TASK INSTRUCTIONS:
A: Do these statements agree with the proposal on source aliases? Reply yes or no to each, and quote the words that decide it.
(i) The writer currently leans toward the variable expansion approach.
(ii) Since they were first introduced, source aliases have been able to replace any portion of the URI.
(iii) BuildStream 2 already supports variable expansion in alias value substitutions.
B: Using the proposal on source aliases, give a short answer to each question, marked the same way.
(i) How many concepts does the writer have to present?
(ii) In which file would the alias specifically for `coreutils` be declared?
(iii) What is the name of the tarball in the ftp.gnu.org URI?

EXCERPT TO READ:

▬▬▬▬▬▬

Hi all,

This is a proposal for the enhancement of source alias value
resolution, including the default values and the alternative values,
such that we can more adequately handle any alternative URI for a given
source URI.

I've got two concepts to present in order to address this, with
different strenghts and weaknesses.

I would appreciate if people could poke holes in this proposal, and let
me know which approach you think would be better.

At this point I believe my preference is the variable expansion
approach detailed below, but I'm slightly on the fence and could be
swayed.

Any feedback would be greatly appreciated.

Cheers,
    -Tristan


Problem statement
=================
Source alias and accompanying mirror substitutions are too rigid. Since
the inception of source aliases, they have only ever been useful for
substituting a leading portion of the URI.

This means that if I have a tarball such as:

    https://ftp.gnu.org/gnu/coreutils/coreutils-9.1.tar.xz

Then I cannot easily substitute this URI with:

    https://pink-zebra.com/c/coreutils-9.1.tar.xz

In this case, depending on my mirroring solution, I may have added the
tarballs to a different path. A poor mans solution to this would be to
have an alias specifically for `coreutils` declared in project.conf and
expand it in different ways which is workable but quite inconvenient.

Worse still, is if we want to have more complex substitutions, for
example if we want to mirror our tarballs in gitlab using LFS,
depending on the gitlab instance configuration, we may need to use a
URI that looks like this:

    
https://gitlab.flying-ponies.com/api/v4/projects/1400/repository/files/gnu%2Fcoreutils%2Fcoreutils-9.1.tar.xz/raw?ref=master&lfs=true

The goal of this proposal is to have a flexible solution to more
adequately accomodate mirroring solitions.

To make the challenge interesting, we should consider the case that
there is abolutely no commonality between the origin URL and the
mirror, for instance let's consider a mirror which behaves similar to a
CAS, and the mirror URI for coreutils looks like:

    
https://potatoes.org/blobs/8a/9bcb733e2c1ea4d773c9d5061b24b7a8e29009c071a34cf5fe041f6533d981


Proposed solution(s)
====================

Variable expansion
------------------
In BuildStream 2 variable expansion is supported in sources already,
but it is not supported in alias value substitutions.

This solution would simply support variable expansion in alias values.

▬▬▬▬▬▬

INFORMATION SUPPLIED:
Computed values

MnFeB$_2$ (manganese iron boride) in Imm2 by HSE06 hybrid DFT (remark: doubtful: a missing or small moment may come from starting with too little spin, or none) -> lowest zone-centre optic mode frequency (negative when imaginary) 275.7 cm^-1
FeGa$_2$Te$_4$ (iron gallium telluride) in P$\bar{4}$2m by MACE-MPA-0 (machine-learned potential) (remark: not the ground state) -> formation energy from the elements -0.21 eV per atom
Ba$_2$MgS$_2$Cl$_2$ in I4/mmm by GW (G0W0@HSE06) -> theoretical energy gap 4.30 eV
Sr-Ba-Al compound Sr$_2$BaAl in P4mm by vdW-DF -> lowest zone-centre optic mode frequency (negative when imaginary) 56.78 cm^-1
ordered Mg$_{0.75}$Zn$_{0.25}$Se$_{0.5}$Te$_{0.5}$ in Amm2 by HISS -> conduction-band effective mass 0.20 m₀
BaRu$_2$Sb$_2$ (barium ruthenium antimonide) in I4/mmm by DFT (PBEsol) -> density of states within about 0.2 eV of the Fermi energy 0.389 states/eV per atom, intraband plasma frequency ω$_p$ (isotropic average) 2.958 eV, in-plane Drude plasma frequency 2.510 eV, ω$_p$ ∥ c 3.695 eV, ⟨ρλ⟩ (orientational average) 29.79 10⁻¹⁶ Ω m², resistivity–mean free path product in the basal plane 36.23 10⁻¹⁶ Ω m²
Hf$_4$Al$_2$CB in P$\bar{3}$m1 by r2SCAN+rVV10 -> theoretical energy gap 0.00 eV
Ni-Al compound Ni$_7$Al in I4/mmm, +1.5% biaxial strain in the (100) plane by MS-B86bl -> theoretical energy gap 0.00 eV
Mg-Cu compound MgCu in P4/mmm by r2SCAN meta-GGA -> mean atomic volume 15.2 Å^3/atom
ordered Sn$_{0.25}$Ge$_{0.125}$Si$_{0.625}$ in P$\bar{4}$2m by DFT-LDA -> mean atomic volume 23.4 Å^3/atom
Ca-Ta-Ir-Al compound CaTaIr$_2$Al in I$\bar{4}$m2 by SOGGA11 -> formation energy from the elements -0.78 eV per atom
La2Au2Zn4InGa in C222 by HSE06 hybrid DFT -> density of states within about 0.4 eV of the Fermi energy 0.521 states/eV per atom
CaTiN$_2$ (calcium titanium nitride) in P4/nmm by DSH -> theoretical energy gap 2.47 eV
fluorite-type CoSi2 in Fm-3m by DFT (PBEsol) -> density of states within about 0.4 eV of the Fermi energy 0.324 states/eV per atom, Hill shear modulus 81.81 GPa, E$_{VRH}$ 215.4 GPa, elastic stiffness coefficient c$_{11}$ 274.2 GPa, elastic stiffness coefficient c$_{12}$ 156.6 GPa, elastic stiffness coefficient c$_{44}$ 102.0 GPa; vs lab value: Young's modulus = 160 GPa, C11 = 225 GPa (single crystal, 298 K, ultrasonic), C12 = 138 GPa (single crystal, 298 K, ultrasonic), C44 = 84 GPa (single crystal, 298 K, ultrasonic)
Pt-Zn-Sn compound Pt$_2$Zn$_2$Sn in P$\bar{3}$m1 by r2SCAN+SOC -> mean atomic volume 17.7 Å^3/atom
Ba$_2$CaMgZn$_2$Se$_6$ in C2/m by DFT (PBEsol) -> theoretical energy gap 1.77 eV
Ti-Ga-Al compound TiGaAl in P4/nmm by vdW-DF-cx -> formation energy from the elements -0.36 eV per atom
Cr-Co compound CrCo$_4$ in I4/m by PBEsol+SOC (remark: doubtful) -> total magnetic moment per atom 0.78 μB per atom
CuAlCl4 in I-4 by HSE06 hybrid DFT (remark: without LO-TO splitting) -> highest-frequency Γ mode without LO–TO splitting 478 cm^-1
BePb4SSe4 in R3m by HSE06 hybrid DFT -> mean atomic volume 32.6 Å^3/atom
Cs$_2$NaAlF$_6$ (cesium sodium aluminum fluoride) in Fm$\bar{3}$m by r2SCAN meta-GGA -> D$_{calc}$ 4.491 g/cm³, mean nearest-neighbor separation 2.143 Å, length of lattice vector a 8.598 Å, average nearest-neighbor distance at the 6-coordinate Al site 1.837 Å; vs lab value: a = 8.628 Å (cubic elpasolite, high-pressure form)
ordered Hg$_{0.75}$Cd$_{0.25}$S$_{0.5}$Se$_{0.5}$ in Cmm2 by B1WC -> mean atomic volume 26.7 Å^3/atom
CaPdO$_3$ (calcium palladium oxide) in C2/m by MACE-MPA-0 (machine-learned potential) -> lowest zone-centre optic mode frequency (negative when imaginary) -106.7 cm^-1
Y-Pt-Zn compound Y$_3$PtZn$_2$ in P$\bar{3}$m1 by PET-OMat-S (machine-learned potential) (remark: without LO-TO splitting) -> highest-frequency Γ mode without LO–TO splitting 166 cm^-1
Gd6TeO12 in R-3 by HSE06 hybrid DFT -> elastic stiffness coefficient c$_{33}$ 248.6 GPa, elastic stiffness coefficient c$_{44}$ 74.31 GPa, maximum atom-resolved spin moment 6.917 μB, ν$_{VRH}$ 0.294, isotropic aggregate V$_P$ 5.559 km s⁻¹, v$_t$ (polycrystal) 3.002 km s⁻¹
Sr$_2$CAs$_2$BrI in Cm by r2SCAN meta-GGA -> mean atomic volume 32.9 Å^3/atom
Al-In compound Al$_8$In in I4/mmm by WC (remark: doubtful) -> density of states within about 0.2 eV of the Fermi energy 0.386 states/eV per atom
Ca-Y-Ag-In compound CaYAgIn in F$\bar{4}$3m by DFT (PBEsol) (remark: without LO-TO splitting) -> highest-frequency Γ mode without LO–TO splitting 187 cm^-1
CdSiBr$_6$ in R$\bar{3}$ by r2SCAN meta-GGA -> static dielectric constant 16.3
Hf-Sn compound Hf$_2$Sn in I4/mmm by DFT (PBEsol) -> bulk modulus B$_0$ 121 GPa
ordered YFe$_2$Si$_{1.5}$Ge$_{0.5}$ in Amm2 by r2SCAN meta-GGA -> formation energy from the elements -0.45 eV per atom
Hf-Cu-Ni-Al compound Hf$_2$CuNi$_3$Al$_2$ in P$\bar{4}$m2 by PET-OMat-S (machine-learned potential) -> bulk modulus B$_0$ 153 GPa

▬▬▬▬▬▬

SOLUTIONS TO THE EXERCISE:
A:
(i) Yes: "I believe my preference is the variable expansion approach"
(ii) No: "they have only ever been useful for substituting a leading portion of the URI"
(iii) No: "it is not supported in alias value substitutions"

B:
(i) Two
(ii) project.conf
(iii) coreutils-9.1.tar.xz